Millennium Post

Centre-state rifts harming nation

Though the chief ministers’ conference, held in New Delhi on Wednesday was on internal security, the wide cleavages in the outlook between the centre and states on this important subject was reflected in the non-attendance of the chief ministers of the important states of West Bengal and Tamil Nadu. Tamil Nadu chief minister J Jayalalithaa recorded her dissent,  saying that the reason she was not be attending the meeting was because such conferences held by the centre had become an ‘annual ritualistic exercise and very little opportunity is given to chief ministers to express their views’. This reflects poorly on centre-state relations as also on the worth of such conferences if the perception among chief ministers holds that these do not lead to democratic discussions and meaningful outcomes. Although the meeting comes in the wake of the latest Maoist attack in Bastar, Chhattisgarh, which led the prime minister to emphasise the need for the centre and states to work, like last year’s meeting, most issues at the conference were overshadowed by the centre’s perceived attempts at the encroachment of state powers. Thus, important topics such as police reforms and the modernisation of police forces, enhanced security to women, the situation in Jammu and Kashmir and in the northeastern region, or even a new strategy to counter Naxalism were dwarfed by the discussion of the new initiatives which the centre wants to push through but which are opposed by the states.
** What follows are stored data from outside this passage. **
Simulation summary

When an O atom (bonded to 1 In, 2 Ga and 1 Zn at 1.88 to 2.08 Å) in non-crystalline InGaZnO4 formed by cooling at 270 kelvin per picosecond (defect-free, quenched sample 4) is calculated with r²SCAN with semicore states (remark: such values missed their lab check; a learned potential made the glass), the NQCC C_Q for ¹⁷O is 2.00 MHz.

Calculated properties

Crystal & Space group & Case & Functional & Remark & Highest zone-center phonon frequency [cm⁻¹] & expt. \\
\hline
potassium bromide KBr & Pm-3m & on the lattice of TlBr & PBEsol & without LO-TO splitting & 96 & KBr (Fm-3m): highest zone-centre phonon 115 cm⁻¹ (film, far-infrared transmission) \\
zirconium scandium indium carbide ZrScInC & P-6m2 & - & PET-OMat-S (machine-learned potential) & without LO-TO splitting & 494 & - \\
TaNb2C3 & Immm & - & MACE-MPA-0 (machine-learned potential) & without LO-TO splitting & 627 & - \\
InBN2 & P3m1 & - & PET-OMat-S (machine-learned potential) & without LO-TO splitting & 1190 & - \\
intermetallic FePtPd6 & Cmcm & - & PET-OMat-S (machine-learned potential) & without LO-TO splitting & 211 & - \\
tetragonal BaTiO3 & P4mm & +2.4% biaxial strain in the (100) plane, other dimensions held & PBE+U & without LO-TO splitting & 462 & unstrained BaTiO3 (P4mm): highest zone-centre phonon 519 cm⁻¹ (polycrystal, Raman) \\
BiOBr & Pnma & +1.5% biaxial strain in the (001) plane & PBEsol & without LO-TO splitting & 477 & - \\
In6GaAlAs8 & Pm & - & PET-OMAD-S (machine-learned potential) & without LO-TO splitting & 327 & - \\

| Crystal | Symmetry | Functional | Formation enthalpy [eV/atom] |
|---|---|---|---|
| CsAsBr6 | R-3, No. 148 | DFT (r2SCAN) | -0.7 |
| CrMn3S4 | C2/c, No. 15 | DFT (r2SCAN) | -1.0 |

Predictably, the centre’s proposed National Counter Terrorism Centre (NCTC), even in watered down version, has not been found acceptable by most of the states. Various concerns have been articulated, with Bihar chief minister Nitish Kumar, for instance, having noted that the NCTC suffered from several serious flaws and arbitrary provisions, saying that the better option would be to strengthen and develop NIA rather than to create another organisation. Chhattisgarh Chief Minister Raman Singh felt that NCTC violated the federal structure of the Constitution. For many of the non-Congress chief ministers, the motives of the Centre on this front are suspect. With internal security being too serious an issue, the centre and states must coordinate better, but the states must have their say and the centre must not ride roughshod over them in pushing forward changes.